[Melbourne-pm] Still performing well..

Toby Corkindale toby.corkindale at strategicdata.com.au
Wed May 19 20:06:44 PDT 2010


On 20/05/10 12:36, Sam Watkins wrote:
> On Wed, May 19, 2010 at 03:20:28PM +1000, Daniel Pittman wrote:
>> Well, not entirely: I just think it will make the performance curve of your
>> application look poor once it gets asked to process a 4GB CSV file, while
>> languages that do free unused memory will do a little better. :)
>
> Well it depends whether you actually need to keep all the data in memory.
> If the task is to "load" a data file, such as my dictionary, for subsequent
> random access, I want to keep it all in memory.  Perhaps storage can be saved
> by "interning" common strings or some fast compression scheme.  If you really
> need to keep 4GB of data in RAM for fast random access, you basically need more
> than 4GB of RAM.
>
> Stream processing is a different thing.  Nicely written C performs much better
> than any interpreted language or bytecode/JIT language for both stream
> processing and loading.  I don't know of any compiled language that performs
> better than well-written C for many cases, because C is close to the metal, and
> allows the programmer to do things their own way.
>
> For example with stream processing, I commonly use a single resizable buffer
> for each line, so there is no need to free anything inside the loop.  You said
> that I am cheating by not freeing anything, but if I write my C (or brace) code
> well, there is no need to malloc or free anything except perhaps a single line
> buffer, and maybe realloc it a couple times if it started off too small.  Going
> nuts with malloc and free for every field in a file is almost always a bad way
> to program in C.  In Java, perl, python, etc., you really have little or no
> choice about that, there's no nice way to do it as efficiently as in C, you
> need to use an object / buffer for each string.  So I suspect your Java / perl
> program will run maybe 10 times slower than a well-written C, brace or go
> program.

So, are you going to provide us with a well-written Brace program that 
performs the same task as the Go/Scala/Perl implementations then?

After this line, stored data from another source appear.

Calculated properties

monoclinic ordered CuGaTe$_{1.5}$Se$_{0.5}$ [C2]
functional: HSEsol
static permittivity: 11.2

ilmenite-type ZnGeO$_{3}$
functional: r²SCANh
static permittivity: 13.5

chalcopyrite CuAlS2 [I-42d]
functional: r²SCANh
static permittivity: 7.5
lab value: static permittivity 7

trigonal BaSb$_{2}$O$_{6}$ [P$\bar{3}$1m]
functional: HSE06
static permittivity: 9.4

tetragonal InZn$_{2}$AgS$_{4}$ [I$\bar{4}$2m]
functional: HSE06
static permittivity: 8.7

trigonal Cu$_{3}$RbO$_{2}$ [P$\bar{3}$m1]
functional: r2SCAN
static permittivity: 9.1

trigonal CaAs$_{2}$O$_{6}$ [P$\bar{3}$1m]
functional: r2SCAN
static permittivity: 9.8

tetragonal GaZn$_{2}$CuS$_{4}$ [I$\bar{4}$2m]
functional: r2SCAN
static permittivity: 9.0

orthorhombic MnCd$_{3}$Te$_{4}$ [Pmm2]
functional: r²SCAN+rVV10, with PBEsol+U's ε∞
static permittivity: 11.0

monoclinic ScY$_{7}$O$_{12}$ [C2/c]
functional: r²SCAN0
static permittivity: 12.2

orthorhombic ZnErCsTe$_{3}$ [Cmcm]
functional: HSEsol
static permittivity: 11.5

orthorhombic W$_{2}$Ti$_{3}$O$_{12}$ [Pbcn]
functional: r²SCANh
static permittivity: 26.1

Simulation summary

[rVV10] C10H8I2N2Ni [C2/c], on the lattice of C10H8I2N2Pt: theoretical Eg (direct) = 1.074 eV
[mBJ] MgTeMoO6 [P21212], +3% biaxial strain in the (001) plane: theoretical Eg (direct) = 3.703 eV
[DFT-LDA] copper silver sulfide (AgCuS) [Cmcm, no. 63], -3% equibiaxial strain in (001), other strain components zero (remark: doubtful: the gap is so narrow that the bands may be crossed or inverted): theoretical Eg (direct) = 0.203 eV; vs measured: unstrained AgCuS (room-temperature orthorhombic (beta), Cmc21): band gap = 0.9 eV (optical diffuse reflectance)
[AK13] Zn3HgSe2Te2 [R3m, no. 160]: theoretical Eg (direct) = 0.710 eV
[vdW-DF-cx] Zr3HfY4O14 [R-3m, no. 166], under biaxial strain of -1.5% in the (0001) plane: theoretical Eg (direct) = 2.840 eV
[GW (G₀W₀@r2SCAN)] AlSBr [R3m]: theoretical Eg (direct) = 4.834 eV
[HSE06 hybrid DFT] Cd3HgSTe3 [R3m, no. 160], constrained to the HgZn3STe3 lattice: theoretical Eg (direct) = 0.717 eV
[DD-r2SCANH] carbon dioxide (CO2) [P4_2/mnm, no. 136]: theoretical Eg (direct) = 12.39 eV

PET-OMAD-S (machine-learned potential) gives GeSiS2Se2 [P1, #1] (ordered, space group P1, 67% unlike pairs) an energy relative to the C2 ordering with 67% unlike pairs of 0.073 meV/atom.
| formula | space group | method | remark | ΔE_mix vs. Pmmn CPb3 and Pmmn CSn3 [meV per atom] |
|---|---|---|---|---|
| C2Sn5Pb | #25 | DFT-PBEsol | doubtful: the cell and its end members may not have kept one structure | 28.84 |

It's very simple, should only take you 5 minutes if you're familiar with 
your language.

Only requirements are:
You perform "good" practice as far as closing files and freeing memory 
goes - by which I mean that you do eventually close the file and free 
memory, and your program should not grow to infinite memory size if the 
input file keeps growing.
So you can use a static buffer for every row of the CSV if you like.

Given the same input file, your output should match the Perl output.